心 heart in ancient Chinese
       After the museum our next stop was Chenghuang Temple which is a small and very pretty temple in An'Yang. There, a local performance group of adorable old chinese women did a bunch of cool dance numbers for us and even let us dance along with them. Then they pulled out a bunch traditional chinese toys and games for us to all try. We spent a solid couple of hours just in the little temple in the middle of a random hutong just laughing and playing and dancing. It was a lot of a fun and a great way to end our time in An'Yang


Me attempting to learn their dance

We're all so confused, but still having fun.

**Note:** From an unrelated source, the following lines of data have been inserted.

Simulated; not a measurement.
{"formula": "CuCo4GaSe8", "space_group": "F-43m", "property": "relaxed structure and formation energy", "method": {"name": "r²SCAN", "program": "dft", "known_error": "On compounds other than oxides and halides in our tests, it missed measured formation enthalpies by 0.06 eV per atom and volumes by 1.6% on average. Its competing phases and elements may have used any of our builds. Put on one zero, their energies agreed within 0.13 meV per atom in nine of ten, but about one magnetic run in fifty ended in another state."}, "notes": ["A learned potential took the relaxation's first steps, and DFT finished it. No distortion of lower symmetry was looked for, except any that an order of spins or orbitals brings, so the crystal may be unstable against one.", "The hull is built from a list of measured and predicted phases of these elements, in the same method. Most of those were relaxed by a learned potential and then loosely by DFT, which in a few left the potential's cell as it was.", "In our tests the cohesive energies of 22 transition metals missed by 0.4 eV per atom on average, and a compound carries its elements' errors in proportion.", "A label such as Se1 counts that element's sites, in the structure's order.", "Our list of phases has no other structure of this formula, so none was compared.", "r²SCAN puts Cu's and Ag's filled d levels too high, so such a compound's gap is typically 0.6 to 1.1 eV too narrow, and can close."], "caution": "Some of these results are doubtful; see the notes after them.", "values": {"formation_energy_eV_per_atom": -0.41, "energy_above_hull_meV_per_atom": 8, "cohesive_energy_eV_per_atom": 3.69, "band_gap_eV": 0.42, "gap_is_direct": false, "least_direct_gap_eV": 0.76, "density_g_per_cm3": 6.5, "volume_Å3_per_atom": 18.27, "magnetic_order": "none", "dimensions_of_bonding": 3, "is_polar": false, "nearest_neighbours_Å": {"Co–Se": 2.36, "Cu–Se": 2.41, "Ga–Se": 2.42}, "neighbours": {"Cu": "4 Se at 2.41 Å [CuSe₄ tetrahedron]", "Co": "6 Se (3 at 2.36 and 3 at 2.42 Å) [CoSe₆ octahedron, angles 82 to 97°]", "Ga": "4 Se at 2.42 Å [GaSe₄ tetrahedron]", "Se1": "3 Co at 2.42 Å and 1 Ga at 2.42 Å", "Se2": "3 Co at 2.36 Å and 1 Cu at 2.41 Å"}, "shortest_distances_of_other_pairs_Å": {"Co–Co": 3.48}, "lowest_mixture_of_other_formulas": [{"formula": "CuCo5Se8", "space_group": "F-43m", "share_of_atoms": 0.5, "formation_energy_eV_per_atom": -0.351, "structure_is_from": "OQMD"}, {"formula": "CuCo2Se4", "space_group": "Fd-3m", "share_of_atoms": 0.25, "formation_energy_eV_per_atom": -0.361, "structure_is_by_analogy": true}, {"formula": "CoGa2Se4", "space_group": "I-4", "share_of_atoms": 0.25, "formation_energy_eV_per_atom": -0.609, "structure_is_by_analogy": true}], "energy_above_that_mixture_meV_per_atom": 8}, "structure": {"cell": {"a": 10.076}, "sites": [["Cu", "4a", 0, 0, 0], ["Co", "16e", 0.6278, 0.6278, 0.6278], ["Ga", "4c", 0.25, 0.25, 0.25], ["Se", "16e", 0.3888, 0.3888, 0.3888], ["Se", "16e", 0.8617, 0.8617, 0.8617]], "relaxed_in": "r²SCAN", "before_relaxation": {"source": "a guess, made by putting other elements into another crystal's structure, and relaxing or resizing it with learned potentials", "space_group": "F-43m", "cell": {"a": 10.075}, "sites": [["Cu", "4a", 0, 0, 0], ["Co", "16e", 0.6278, 0.6278, 0.6278], ["Ga", "4c", 0.25, 0.25, 0.25], ["Se", "16e", 0.3886, 0.3886, 0.3886], ["Se", "16e", 0.8621, 0.8621, 0.8621]]}}, "notes_on_the_results": {"notes": ["With a gap as narrow as this crystal's, r²SCAN can put the wrong valley lowest, as it does in Ge.", "Through its 4 Se, Cu shares corners with 12 Co. Through its 6 Se, Co shares edges with 6 Co, and corners with 3 Cu and 3 Ga. Through its 4 Se, Ga shares corners with 12 Co.", "The formation energy is relative to fcc Cu, ferromagnetic fcc Co (lower in r²SCAN than its usual form), α-Ga and trigonal Se.", "The relaxed crystal is itself among the listed phases, one built by analogy with a form of CuGaCr₄Se₈.", "No lower state came from starting with parallel or opposed spins.", "The band gap is indirect, from Γ to a point near k = (0.89, 0, 0). The least direct gap lies at a point near k = (0.74, 0, 0). Here k is in the reciprocal axes of the conventional cell."]}, "run_times": {"relaxation_and_ground_state": ["The learned potential PET-OMat, first guess at the structure, which DFT may not use (14 atoms): 9 s on 4 vCPUs (AMD EPYC).", "r²SCAN single point, 6 runs (14 atoms): from 10 s (4×4×4 k-mesh, light settings) to 30 s (5×5×5 k-mesh, spin-polarised, light settings) on 4 vCPUs (AMD EPYC), summing to 2.2 min.", "r²SCAN single point, 4 runs (spin-polarised, light settings): from 34 s (14 atoms, 5×5×5 k-mesh) to 73 s (28 atoms, 64 k-points) on 16 vCPUs (AMD EPYC), summing to 3.9 min.", "r²SCAN relaxation (14 atoms, 4×4×4 k-mesh, 5 steps): 21 s on 4 vCPUs (AMD EPYC).", "r²SCAN single point with band energies, 2 runs (14 atoms, 5×5×5 k-mesh): 20 s (bands at 13 k-points) and 33 s (bands at 32 k-points) on 4 vCPUs (AMD EPYC).", "Together these used 76 vCPU-minutes."]}}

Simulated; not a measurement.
{"material": "amorphous Al₅₇La₃₄Lu₉ oxynitride with 17% N", "family": "amorphous high-κ oxides", "design": {"base": "Al", "second": "Lu", "second_percent": 9, "third": "La", "third_percent": 34, "fourth": null, "fourth_percent": 0, "nitrogen": 17}, "nominal_atomic_percent": {"Al": 23.92, "La": 14.27, "Lu": 3.78, "N": 9.86, "O": 48.16}, "method": "The learned potential PET-MAD-S 1.6 cooled 6 melts of about 100 atoms (starting temperature 3600 to 4000 K) at 79 to 88 K/ps, with its pressure corrected to DFT's, to 45% of their starting temperature, and then to 300 K in a few ps. r²SCAN+rVV10 then relaxed each glass's atoms and volume at 0 K. Springs kept the hot anions from pairing. So fast a quench leaves more disorder than a real glass has, and the composition may really crystallise or unmix. VASP then calculated the cells in r²SCAN+rVV10 at one k-point, without spin. A cell counts as relaxed if no force is over 0.15 eV/Å. A learned potential proposes how the ions follow a strain or a field, and directions in which it slides are pinned. That can leave one cell's modulus a fifth too high. The moduli are Voigt's averages, an upper bound. Neighbours are counted within 1.32 times the cation's usual distance to its three nearest anions, and their means are over the cations. The mean bond length averages each kind of bond's median. The formation energy is from the elements' crystals and molecules, whose runs had their own cutoff and k-meshes, with no correction. The electrons' responses are plain r²SCAN's. The spectrum is of independent electrons on a finer mesh, with the empty bands raised by HSE06's shift. Tauc's line is fitted where α is 30,000 to 200,000 per cm, and no gap is given where it ends well below the cells' lowest transitions. The index is at 633 nm, from ε∞ in a finite field, with that spectrum's dispersion.", "check_against_measurements": {"summary": "Against measurements on dense films and bulk glasses of oxides and oxynitrides, this method's mean error, and its root-mean-square error in a change, were: density 1% low and 5% (45 cases); Young's modulus 18% low and 21% (29 cases); index 1% high and 3% (34 cases); dielectric constant κ 3% low and 37% (76 cases); Tauc gap 13% low and 23% (31 cases, and 1 with no value). Over amorphous materials of all sorts, they were 1% high and 2% for 50 bond lengths, and 1% high and 13% for 53 coordination numbers. No formation energy or thermal conductivity was compared.", "properties": {"density": {"bar": "met", "least_change_taken_as_resolved": "12%"}, "Young's modulus": {"bar": "missed, with an error in a change of 21% (23% among films), against a bar of 11% and 64% for predicting no change", "least_change_taken_as_resolved": "26%"}, "refractive index": {"bar": "missed, with an error in a change of 4.1% among films, against a bar of 3.5% and 19% for predicting no change", "least_change_taken_as_resolved": "7%"}, "dielectric constant κ": {"bar": "missed, with an error in a change of 37% (45% among films), against a bar of 15% and 90% for predicting no change", "least_change_taken_as_resolved": "57%"}, "Tauc gap": {"bar": "missed, with an error in a change of 23%, against a bar of 9% and 39% for predicting no change", "least_change_taken_as_resolved": "26%"}, "mean bond length": {"bar": "missed, with an error in a change of 2.7% among films, against a bar of 2% and 22% for predicting no change", "least_change_taken_as_resolved": "4%"}, "mean coordination number": {"bar": "missed, with an error in a change of 13% (15% among films), against a bar of 10% and 69% for predicting no change", "least_change_taken_as_resolved": "17%"}}}, "known_limit": "In the comparison with measurements, five of nine films with much La or Zr had a calculated κ of 1.6 to 1.8 times the measured one, though two of LaLuO₃ had a third too little. So a rise in κ that comes from adding either may not be real.", "density_g_per_cm3": {"mean": 5.083, "standard_error": 0.058, "cells": 6}, "youngs_modulus_gpa": {"mean": 112.43, "standard_error": 3.915, "cells": 6}, "refractive_index": {"mean": 1.953, "standard_error": 0.009, "cells": 4}, "static_dielectric_constant": {"mean": 16.169, "standard_error": 1.038, "cells": 4}, "tauc_gap_ev": {"mean": 4.246, "standard_error": 0.056, "cells": 4}, "mean_coordination": {"mean": 5.203, "standard_error": 0.038, "cells": 6}, "mean_bond_length_angstrom": {"mean": 2.164, "standard_error": 0.006, "cells": 6}, "formation_energy_ev_per_atom": {"mean": -3.086, "standard_error": 0.007, "cells": 6}, "reuss_lower_bound_on_youngs_modulus_gpa": 104.218, "neighbours": {"Al": {"N": {"number": 0.965, "median_distance_angstrom": 1.843}, "O": {"number": 3.161, "median_distance_angstrom": 1.787}}, "La": {"N": {"number": 1.071, "median_distance_angstrom": 2.552}, "O": {"number": 5.718, "median_distance_angstrom": 2.504}}, "Lu": {"N": {"number": 0.913, "median_distance_angstrom": 2.292}, "O": {"number": 5.13, "median_distance_angstrom": 2.254}}, "N": {"Al": {"number": 2.339, "median_distance_angstrom": 1.843}, "La": {"number": 1.542, "median_distance_angstrom": 2.552}, "Lu": {"number": 0.356, "median_distance_angstrom": 2.292}}, "O": {"Al": {"number": 1.569, "median_distance_angstrom": 1.787}, "La": {"number": 1.688, "median_distance_angstrom": 2.504}, "Lu": {"number": 0.41, "median_distance_angstrom": 2.254}}}, "spectrum": {"note": "Near and below the gap it includes the defect states that so fast a quench leaves.", "photon_energy_ev": [3.2, 3.7, 4.2, 4.7, 5.2, 5.7, 6.2, 6.7, 7.2], "epsilon_2": [0.0, 0.0, 0.036, 0.212, 0.524, 1.081, 1.571, 2.164, 2.882]}, "notes_on_the_results": {"remarks": ["HSE06's highest filled and lowest empty levels at Γ, which may be a defect's, lie 4.05, 3.77, 3.92, 3.99 eV apart in the cells. It puts the six levels on each side of the gap 1.03 eV further apart, on average, than r²SCAN does.", "Tauc's line is fitted to the cells' mean r²SCAN spectrum of independent electrons, raised by that much, where α is 30,000 to 200,000 cm⁻¹. α first reaches 10,000 cm⁻¹ at 4.45 eV and 100,000 cm⁻¹ at 5.55 eV.", "The cells' own indices are 1.972, 1.953, 1.929, 1.956, and those cells' mean density is 5.054 g/cm³."]}, "run_times": ["melt and quench on the learned potential PET-MAD-S 1.6 (with VASP's single points, to correct its pressure), 6 runs (98 to 100 atoms): 7,310 to 9,673 s each on 4 vCPUs (AMD EPYC).", "r²SCAN+rVV10 relaxation in VASP, 6 runs (98 to 100 atoms): 1,185 to 2,424 s each on 16 vCPUs (AMD EPYC, Intel Xeon).", "r²SCAN response to a field in VASP, 4 runs (100 atoms): 2,470 to 4,573 s each on 16 vCPUs (AMD EPYC).", "r²SCAN+rVV10 force constants in VASP, 4 runs (100 atoms): 830 to 1,691 s each on 16 vCPUs (AMD EPYC, Intel Xeon).", "r²SCAN+rVV10 elastic constants in VASP, 6 runs (98 to 100 atoms): 1,178 to 3,973 s each on 16 vCPUs (AMD EPYC, Intel Xeon).", "HSE06 levels in VASP, 4 runs (100 atoms): 282 to 778 s each on 16 vCPUs (AMD EPYC, Intel Xeon).", "r²SCAN optical spectrum in VASP, 4 runs (100 atoms): 1,001 to 2,593 s each on 16 vCPUs (AMD EPYC, Intel Xeon)."]}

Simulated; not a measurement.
{"formula": "Ba4ZnGa", "space_group": "P4/mmm", "property": "relaxed structure and formation energy", "method": {"name": "r²SCAN+rVV10", "program": "dft", "known_error": "On layered crystals in our tests, it missed measured formation enthalpies by 0.08 eV per atom and volumes by 1.9% on average. Its competing phases and elements may have used any of our builds. Put on one zero, their energies agreed within 0.13 meV per atom in nine of ten, but about one magnetic run in fifty ended in another state."}, "notes": ["A learned potential took the relaxation's first steps, and DFT finished it. No distortion of lower symmetry was looked for, except any that an order of spins or orbitals brings, so the crystal may be unstable against one.", "The hull is built from a list of measured and predicted phases of these elements, in the same method. Most of those were relaxed by a learned potential and then loosely by DFT, which in a few left the potential's cell as it was.", "The states at the Fermi level are averaged over about 0.1 eV.", "A label such as Ba1 counts that element's sites, in the structure's order.", "The formation energy is relative to bcc Ba, hcp Zn and α-Ga.", "Our list of phases has no other structure of this formula, so none was compared."], "caution": "Some of these results are doubtful; see the notes after them.", "structure": {"cell": {"a": 4.111, "c": 15.169}, "sites": [["Ba", "2g", 0, 0, 0.3765], ["Ba", "2h", 0.5, 0.5, 0.125], ["Zn", "1a", 0, 0, 0], ["Ga", "1d", 0.5, 0.5, 0.5]], "relaxed_in": "r²SCAN+rVV10", "before_relaxation": {"source": "a calculated one from the Alexandria database", "space_group": "P4/mmm", "cell": {"a": 4.164, "c": 15.224}, "sites": [["Ba", "2g", 0, 0, 0.3737], ["Ba", "2h", 0.5, 0.5, 0.1276], ["Zn", "1a", 0, 0, 0], ["Ga", "1d", 0.5, 0.5, 0.5]]}}, "values": {"formation_energy_eV_per_atom": -0.239, "energy_above_hull_meV_per_atom": 6, "cohesive_energy_eV_per_atom": 2.51, "band_gap_eV": 0.0, "states_at_fermi_level_per_eV_per_atom": 0.63, "unenhanced_sommerfeld_coefficient_mJ_per_K2_per_mol_of_atoms": 1.49, "density_g_per_cm3": 4.43, "volume_Å3_per_atom": 42.72, "magnetic_order": "ferromagnetic", "kind_of_order_is_decided_in_this_method": false, "net_moment_μB_per_formula_unit": 0.24, "dimensions_of_bonding": 2, "is_polar": false, "nearest_neighbours_Å": {"Ba–Ga": 3.46, "Ba–Zn": 3.47}, "neighbours": {"Ba1": "4 Ga at 3.46 Å and 5 Ba (1 at 3.75 and 4 at 4.11 Å)", "Ba2": "4 Zn at 3.47 Å and 5 Ba (1 at 3.79 and 4 at 4.11 Å)", "Zn": "8 Ba at 3.47 Å [cube]", "Ga": "8 Ba at 3.46 Å [cube]"}, "lowest_mixture_of_other_formulas": [{"formula": "Ba2Zn", "space_group": "I4/mmm", "share_of_atoms": 0.5, "formation_energy_eV_per_atom": -0.144, "structure_is_from": "the Materials Project"}, {"formula": "Ba3Ga2", "space_group": "C2/c", "share_of_atoms": 0.417, "formation_energy_eV_per_atom": -0.416, "structure_is_by_analogy": true}, {"formula": "Ba", "share_of_atoms": 0.083}], "energy_above_that_mixture_meV_per_atom": 6}, "notes_on_the_results": {"notes": ["The strongest bonds, judged by their lengths, form layers, and the shortest contact between those is Ba–Ba at 4.80 Å.", "The relaxed crystal is itself among the listed phases, one from Alexandria.", "The magnetic order is undecided, since the lowest states are too close to rank with confidence. DFT often gives a metal weak moments that the real one lacks, so this one's may not be real."]}, "run_times": {"relaxation_and_ground_state": ["The learned potential PET-MAD, first guess at the structure, which DFT may not use (6 atoms): 11 s on 4 vCPUs (AMD EPYC).", "r²SCAN+rVV10 single point, 4 runs (6 atoms): from 10 s (144 k-points, light settings) to 27 s (144 k-points, spin-polarised, light settings) on 4 vCPUs (AMD EPYC), summing to 75 s.", "r²SCAN+rVV10 single point, 5 runs (12 atoms, 72 k-points, spin-polarised, light settings): 10 to 14 s each on 16 vCPUs (AMD EPYC), summing to 58 s.", "r²SCAN+rVV10 relaxation, 5 runs: from 14 s (6 atoms, 392 k-points, 5 steps) to 36 s (6 atoms, 400 k-points, spin-polarised, 4 steps) on 16 vCPUs (AMD EPYC), summing to 2.3 min.", "r²SCAN+rVV10 single point with band energies (6 atoms, 400 k-points, bands at 103 k-points, spin-polarised): 28 s on 16 vCPUs (AMD EPYC).", "Together these used 65 vCPU-minutes."]}}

      We left An'Yang the same way we arrived, by the bullet train! But what's interesting about the bullet train is that in less popular stops it only stays for a very brief time. So we had 2 minutes to get 60 kids from the platform and onto the train. Several minutes before the train arrived we lined up in our carriage spots ready to dash onto the train as soon as the doors opened. However, we didn't anticipate that there would be people getting off the train as well, so this severely depleted our time. So there we were, 60 kids, watching anxiously as person after person calmly gets off the train as our two minutes tick away. Thankfully the door to the carriage on down from ours was pretty empty and at literally the last minute we all dashed on and squeezed our way into the train before the doors closed. Thankfully, no one was left and we all made it back to the beautiful Beijing.
     As much fun as I had at our destinations in An'Yang I've decided that I really much prefer Beijing. Beijing is much more developed and lively, there are many more places to go and things to do and, for what ever reason, I felt safer there. So as cool as it was too see a little bit of what life was like in a less developed city, I definitely like being in Beijing better. I have to tell you, when we walked out of the train station and saw the wonderfully familiar cityscape of Beijing we were ecstatic. 

    So that was our midterm trip! It was lots of fun and a good break from the daily pressure of classes but unfortunately I am now back in the thick of homework and tests. With two weeks left to the program we are quickly coming to the peak of our classes. Next Friday is the final and it's sure to be even more brain numbing than the midterm. However, thankfully we have an entire week of review before that happens so we should have plenty of time to relearn everything...or learn everything.
    Speaking of homework, I should probably get started on mine now. I will have a new post up very soon about my adventures in a famous area of Beijing called Sanlituan very soon.